16. Miami Dolphins — They rank 31st in yards per game, averaging just 308. That's ahead of the Jaguars, but it's more than 100 behind six other teams, almost 150 behind Denver. The Dolphins are tied with the Jets for the last playoff spot in the AFC, but they're behind on tiebreakers, and they have December games outdoors in New York, Pittsburgh, and Buffalo.

17. Cleveland Browns — Lost four of their last five, but all against teams ranked higher than this (Bengals, Chiefs, Lions, Packers with Aaron Rodgers) and mostly on the road. Their next two are at home against teams with losing records.

The Browns have attempted and made the most fourth-down conversions in the NFL (11/23). The desperate Jags are next in both categories (8/20).

18. Chicago Bears — Jay Cutler has a laser, rocket arm, and Josh McCown is a career back-up. But it's not obvious to me that Cutler is a better option at QB right now. Season stats:

Comp% NY/A TD% INT% Rating
Cutler 63.0 6.62 4.9 3.0 88.4
McCown 60.4 7.00 5.0 0.0 100.0

(NY/A is net yards per attempt: passing plus sacks)

It's too early to suggest that McCown is a better fit than Cutler, but Brandon Marshall, Alshon Jeffery, and Matt Forte have played well with both quarterbacks, so it seems silly to rush Cutler back or make a huge financial commitment to him.

19. Baltimore Ravens — They seem to attract game delays. Unlike the Super Bowl and the season opener, I actually appreciated the two-hour delay in Chicago this weekend. I got to watch Bengals/Browns in the meantime, and flip back and forth between Bears/Ravens and Saints/Niners during the second game slot.

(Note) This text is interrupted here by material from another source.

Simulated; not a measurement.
{"formula": "Sr4Pd2Ag5", "space_group": "P2/m", "property": "plasma frequency and Fermi velocity", "method": {"name": "r²SCAN", "program": "The DFT code and BoltzTraP2 26.3.1", "known_error": "In our tests on 28 metals, its plasma frequencies missed the measured ones by 13% in the median and were mostly too high, most of all in the magnets Fe and FeSn, at 1.7 and 2.6 times the measured."}, "notes": ["BoltzTraP2 interpolated the bands from 1463 irreducible k-points. The sums over the Fermi surface are at 300 K, without spin–orbit coupling. The plasma frequency is Drude's, unscreened. All electrons are taken to have one mean free path λ, which isn't calculated. Correlations that make electrons heavier are left out."], "values": {"plasma_frequency_eV": 4.34, "rms_fermi_velocity_1e5_m_per_s": 7.04, "resistivity_times_mean_free_path_1e-16_ohm_m2": 19.2, "lowest_plasma_frequency_eV": 3.87, "highest_plasma_frequency_eV": 4.67, "resistivity_times_mean_free_path_along_best_axis_1e-16_ohm_m2": 16.3, "resistivity_times_mean_free_path_along_worst_axis_1e-16_ohm_m2": 26.3}, "structure": {"cell": {"a": 7.445, "b": 4.399, "c": 8.682, "beta": 91.99}, "sites": [["Sr", "2m", 0.264, 0, 0.5999], ["Sr", "2m", 0.277, 0, 0.1383], ["Pd", "2n", 0.4155, 0.5, 0.362], ["Ag", "1b", 0, 0.5, 0], ["Ag", "2n", 0.0448, 0.5, 0.3371], ["Ag", "2n", 0.3531, 0.5, 0.8752]], "relaxed_in": "r²SCAN", "starting_structure": "a calculated one from the Alexandria database"}, "ground_state": {"method": "r²SCAN", "program": "dft", "energy_above_hull_meV_per_atom": 62, "magnetic_order": "none"}, "notes_on_the_results": {"notes": ["The plasma frequency is 4.67 eV at 21° from a, 4.45 at 19° from [101] and 3.87 along b, with a root mean square of 4.34. On their own k-mesh, these sums have 0.38 states per eV and atom at the Fermi level.", "The resistivity times λ is 16.3 × 10⁻¹⁶ Ω m² at 23° from [10−1], 17.7 at 15° from [101] and 26.3 along b, with a harmonic mean of 19.2."]}, "run_times": {"this_property": ["r²SCAN single point with band energies, 8 runs (11 atoms, 168 k-points): from 14 s (bands at 84 k-points) to 37 s (bands at 731 k-points) on 16 vCPUs, summing to 3.3 min.", "BoltzTraP2, band interpolation and Boltzmann transport, 4 runs (11 atoms): from 6 s (5 bands, 84 irreducible k-points) to 20 s (6 bands, 1,463 irreducible k-points) on 4 vCPUs (Intel Xeon), summing to 43 s.", "Together these used 56 vCPU-minutes."]}}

20. Buffalo Bills — I agree with the Bills about their schedule being unfair. More than half of their opponents were coming off a bye or a Thursday night game, with extra time to rest and prepare, including three division games. According to the NFL's research department: "Since 2006, teams coming off a bye week or extra rest from a Thursday night game win 54% of the time." Fifty-four percent instead of 50 is roughly the difference between 8-8 or 9-7. That's not a trivial change, and it's not fair for it to happen to one team in half its games.

The page I linked, by the usually intelligent Gregg Rosenthal, makes one of the most absurd comparisons imaginable: "Teams that repeatedly play on 'Monday Night Football' are also at a disadvantage the following week, but teams love that spotlight."

1. The Bills aren't playing on MNF. They get no advantage from playing well-rested opponents, including "spotlight."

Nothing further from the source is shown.